The venture hasn't started renting yet and Mr Turner - who since January this year has added the Middle East and India to his areas of responsibility - won't give a start-up date, but he has visited the country four times in the past nine months and one would make an assumption that the opening is imminent.

"We see that the greater Saudi market aligns well with our strategy. There are construction and petrochemical opportunities there", he says.

India is also an area of potential, but Mr Turner will not give any timeline on a potential HERC business. "We are evaluating opportunities. We are encouraged in a myriad of markets - India included - about the folks who are interested in partnering with us."

Despite these international concerns, it is the French general rental business that forms the core of Mr Turner's responsibilities. With a network of 70 depots in France ("we are pleased with our footprint") and a business which Mr Turner says is in the top four of generalists in France (presumably alongside Loxam, Kiloutou and BM Location, although he doesn't name them), HERC Europe has had to deal with a French market that fell by 14% last year, according to the European Rental Association.

Mr Turner will not say how HERC fared over the past two years, only that recession brings opportunities for well managed businesses; "The main thing is your focus, and maintaining a few key principles: you focus on customers - how you can help them; you focus on your employees - help them develop their careers; and you focus on asset management.
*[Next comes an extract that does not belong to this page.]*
Q: What does ML-r2SCAN+U shifted to the HSE06 gap give for Sc2NiPtO6 (R3)?
A: The refractive index at 589 nm is 2.35.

{"compound": "single-layer Sb2Te3 supported on ZrSiSe", "method": "ML-r2SCAN+rVV10", "work of adhesion W_adh for rigid separation [J m-2]": 0.31}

"You focus on these three things no matter what economy you face. If you do that, and if you do it well, then things are not going to be so challenging. You become a more effective, efficient organisation." This amounts to Mr Turner's rental credo, inherited from mentors who include a long-time HERC branch manager Shelton Johnson, who still works for HERC in North Carolina.

It is difficult to assess just how HERC Europe has performed. The business worldwide has seen a recent improvement in its results, but it doesn't split out the figures for Europe. Overall, revenues were down just 4% in the second quarter of this year, but were up in June, year-on-year, which Mr Turner says "is encouraging to see".

Also encouraging, particularly for equipment suppliers, is the fact that Hertz is increasing dramatically its capital expenditure this year to US$150 million (compared to nearer $60 million in 2009) with a further hike to $200 million in 2011. Mr Turner offers no clues as to how much of this will be spent in Europe or on what products.

There is one French initiative that he will talk about, however, and that's a recent expansion into smaller tools and equipment - ‘outillage' in France. The HOP (Hertz Outillage Pro) programme was piloted in June 2009 at a branch in Saint Herblain, near Nantes, and has since been rolled out at 16 branches. This will have been noted in particular by Kiloutou, which is strong in the small equipment rental sector.

"It's a focus on a diverse fleet offering, having sufficient small and large equipment to meet 95% of customer needs", says Mr Turner. "The pilot was opened in June 2009 and we opened three more in the autumn of last year. We took a look at the results and decided to expand the project....I've been very happy with how the French team has launched it."

The programme is still being implemented. How many sites will it eventually cover? Mr Turner smiles, says he can't really answer that question, and makes his final apology of the day.